WHAT YOU WILL DO:
According to the review of the John Adams miniseries below, what does Adams mutter is the main thing future generations will know him for?

John Adams
Kirk Ellis, David McCullough, and Tom Hooper, 2008
At one point in this HBO miniseries, based on the bestselling biography
by David McCullough, John Adams mutters that the main thing future generations
will know him for is the Alien and Sedition Acts. Sure enough, when I was
tutoring a kid in history a couple of months ago and she wanted to go through
each president and associate him with something, that's what he got stuck
with. Hey, he still comes out ahead of Coolidge.
I am very interested in history but even I knew little about Adams.
I knew he was a Federalist and I knew the Federalist positions on the issues,
but of his character I was basically ignorant. If this miniseries is anything
to go by, it's clear why McCullough might have been attracted to him as a
subject: John Adams was a dead-even mix of good and bad qualities. A
pompous windbag with a terrible temper, he alternated between endless strings
of classical allusions and bug-eyed shouting — not a very appealing
combination, especially in a man who spent a decade as a diplomat. (After
watching him basically get kicked out of France for insulting the ministers
he was supposed to be lobbying, I couldn't help but imagine George Washington
shaking his head and saying,
"And you want to be my latex salesman.") Though not the "avowed monarchist"
the Jefferson campaign literature painted him as, he was certainly no opponent
of class and rank; as vice president, he quickly made himself a laughingstock
by trying to establish a lofty title along the lines of "His Majesty" for the
office he aimed to inherit. So it's not too surprising that he would be the
one to try to kill off the First Amendment in its infancy, signing the Sedition
Act to (briefly) make it illegal to direct "malicious writing" at government
officials.

RECORD EXCERPTS:
Relaxed point defects in Y2La4O6P3Cu3 (Cmcm)

Each is one defect in a periodic cell, named by the atoms that it adds and removes. Nearby atoms may have rearranged, and its site needn't be the most stable one. Unless it was free, the lattice is the bulk crystal's, which may come from another functional.

Cu in place of one P atom (Cu19La24O36P17Y12, charge -1, atomic moments summing to 0.4 μB), loosely relaxed in r2SCAN:
108
Lattice="-11.927 0 0 -5.9635 10.3383 0 0 0 -14.9393" pbc="T T T"
O -5.955 1.054 -14.082
O -9.987 1.243 -14.098
O -1.921 1.22 -14.077
O -11.93 4.513 -14.067
O -7.853 4.643 -14.075
O -4.062 4.642 -14.074
O -5.97 7.91 -14.102
O -13.824 8.094 -14.056
O -10.044 8.09 -14.062
Y -11.918 2.298 -13.478
Y -5.965 5.758 -13.516
Y -11.937 9.205 -13.51
La -7.943 2.297 -13.422
La -3.988 2.297 -13.435
La -9.936 5.739 -13.397
La -13.911 5.754 -13.414
La -15.986 9.226 -13.35
La -7.906 9.184 -13.381
Cu -5.975 1.126 -11.212
Cu -9.945 1.227 -11.207
Cu -2.084 1.226 -11.215
P -13.865 3.448 -11.209
P -9.936 3.472 -11.21
P -5.943 3.453 -11.212
Cu -11.922 4.606 -11.211
Cu -7.925 4.592 -11.21
Cu -3.985 4.603 -11.211
P -7.946 6.845 -11.209
P -11.935 6.93 -11.21
P -3.99 6.865 -11.209
Cu -9.96 8.044 -11.21
Cu -5.99 7.955 -11.21
Cu -13.918 8.059 -11.211
P -13.905 10.331 -11.207
P -9.95 10.311 -11.21
Cu -5.963 10.318 -11.213
La -15.988 9.226 -9.069
La -7.939 2.3 -8.999
La -3.99 2.298 -8.989
La -9.935 5.739 -9.021
La -13.909 5.754 -9.009
La -7.903 9.186 -9.042
Y -11.916 2.296 -8.943
Y -5.965 5.756 -8.905
Y -11.935 9.203 -8.91
O -11.93 4.511 -8.353
O -13.825 8.095 -8.363
O -10.041 8.091 -8.357
O -5.955 1.053 -8.339
O -9.984 1.244 -8.32
O -1.92 1.22 -8.345
O -7.852 4.644 -8.344
O -4.06 4.642 -8.346
O -5.969 7.908 -8.318
O -7.846 2.244 -6.572
O -4.068 2.246 -6.575
O -11.925 2.395 -6.594
O -13.83 5.696 -6.585
O -10.02 5.685 -6.585
O -5.959 5.822 -6.577
O -16.007 9.147 -6.594
O -7.857 9.137 -6.585
O -11.932 9.286 -6.591
Y -5.958 1.131 -6.02
Y -11.924 4.579 -6.044
Y -5.961 8.024 -6.032
La -13.916 8.056 -5.956
La -9.95 1.155 -5.937
La -1.966 1.153 -5.946
La -7.934 4.592 -5.932
La -3.985 4.598 -5.927
La -9.948 8.046 -5.948
P -7.933 0.008 -3.739
P -3.993 0.008 -3.743
Cu -11.922 2.319 -3.741
Cu -7.932 2.286 -3.741
Cu -3.982 2.284 -3.741
P -5.959 3.424 -3.741
P -13.894 3.459 -3.739
P -9.957 3.458 -3.742
Cu -13.894 5.74 -3.741
Cu -9.954 5.734 -3.741
Cu -5.959 5.763 -3.741
P -11.927 6.876 -3.74
P -7.935 6.902 -3.741
P -3.993 6.907 -3.742
Cu -15.917 9.182 -3.741
Cu -11.924 9.205 -3.741
Cu -7.932 9.179 -3.741
P -5.964 10.323 -3.74
La -3.987 4.601 -1.553
Y -5.958 1.132 -1.461
La -1.967 1.149 -1.536
La -9.95 1.159 -1.541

COMPLETED TASK:
The Alien and Sedition Acts.